We have created six different classes, every pair has implemented a Neural Network which we train with forward gradient in one of them and with backpropagation in the other one.
We train a Logistic Regression model, a Multilayer Neural Network model and a Convolutional Neural Network model.
For the Logistic Regression model and the MultiLayer Neural Network model we use the dataset 'penguins' from tensorflow.datasets (https://www.tensorflow.org/datasets/catalog/penguins?hl=es-419). To separate the data into the train and test data, we use train_test_split from sklearn.model_selection and then we have converted the inputs to type float and the targets to type long.
For the Convolutional Neural Network model we have used the KMNIST dataset because we needed a dataset of 2-dimensional features to apply a convoultional 2d layer, although we have only picked 500 samples for the training set and 100 for the test set for higher speed. We have transofrmed the data to tensors to work with them and have used the data loader to obtain an iterator to access to the samples.
Here are the packages that we have used:
import torch
import tensorflow_datasets as tfds: to import the penguins dataset
from sklearn.model_selection import train_test_split: to separate the dataset into train data and test data
import torchvision
from torchvision import transforms as T: to convert the KMNIST dataset to tensors
from matplotlib import pyplot as plt: to plot the evolution of the loss, the accuracy and the misclassifications of the model
from torch import nn : to define our models
from torch.nn import functional as F: to use activation functions
import functorch as fc
from functorch import jvp: to compute the jacobian multiplied by a tengent vector
from functools import partial: to compute the jacobian
import time to compute the execution time of the training
The objective of our project is to train different Neural Network models without using backpropagation, for this we use the forward AD mode.
In general what we do is:
Initialize the model parameters and compute the initial loss (cross entropy)
Until the loss is lower than a threshold we:
- Define a perturbation vector for each parameter taken as a multivariate random variable (such that their scalar components are independent and have zero mean and unit variance)
- Compute the loss and the directional derivative of the loss at each parameter in direction v simultaneously and without having to compute ∇loss in the process (forward-mode autodiff)
- Multiply the scalar directional derivative ∇loss(θ)·v with vector v and obtain g(θ), the forward gradient (where θ represents each one of the parameters)
- Update the parameters by substracting g(θ) multiplied by the learning rate
- Recalculate the loss

Task to carry out ->
Using the text on training neural networks with forward gradient, answer these short questions.
(a) How many KMNIST samples were picked for the training set, and how many for the test set?
(b) Which package is listed as being used to plot the evolution of the loss?
(c) What is multiplied by the learning rate when the parameters are updated?

Data for analysis ->
Hexagonal V3Cu3Sn2 from first principles

V3Cu3Sn2 was built from Mn3Sn (P63/mmc) by making a 1 + 1 superlattice of Mn and Cu (0001) planes, then replacing Mn by V.

How was it computed?
Quantum ESPRESSO relaxed the cell in PBE, with GBRV 1.5 ultrasoft PBE pseudopotentials, cutoffs of 60 Ry for the orbitals and 480 Ry for the density, and Gaussian smearing of 0.1 eV. A copy was also relaxed with the machine-learned potential MACE-MPA-0.

Computing times, on virtual CPUs of a shared server
Method | k-points | One run
PBE (Quantum ESPRESSO) | 8×8×8 | 2.5 min on 8 CPUs
MACE-MPA-0 | n/a | under 1 s on 1 CPU
One run is the wall time to compute the 8-atom cell from scratch, at fixed geometry with those k-points, plus any analysis of its bands, orbitals and charges, which differs between methods.

The density of states is a broadened average over interpolated bands, and can be 20% or more from the value at the Fermi level itself.

Where are the atoms?
The crystal is hexagonal (P-6m2). Its primitive cell in extended XYZ format, in Å:
8
Lattice="0 0 4.5506 5.5769 0 0 2.7884 4.8297 0" pbc="T T T"
Cu 5.577 1.466 3.413
Cu 7.095 4.097 3.413
Cu 4.058 4.097 3.413
V 2.788 3.408 1.138
V 1.232 0.711 1.138
V 4.345 0.711 1.138
Sn 5.577 3.22 1.138
Sn 2.788 1.61 3.413

What does the calculation predict?
Method | Formation energy (eV/atom) | Volume per atom (Å³) | Bulk modulus (GPa) | Density of states at E_F (states/eV per atom)
PBE | 0.070 | 15.32 | n/a | 0.79
MACE-MPA-0 | 0.053 | 15.17 | 111 | n/a

It has no band gap in PBE, and the states at the Fermi level are mainly V d.

What is known of its stability?
At 0 K, MACE-MPA-0 finds no imaginary vibration in a supercell of 64 atoms. In PBE it is unstable against its elements.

Your solution ->
(a) 500 for the training set and 100 for the test set.
(b) pyplot from matplotlib, imported as plt.
(c) g(θ), the forward gradient.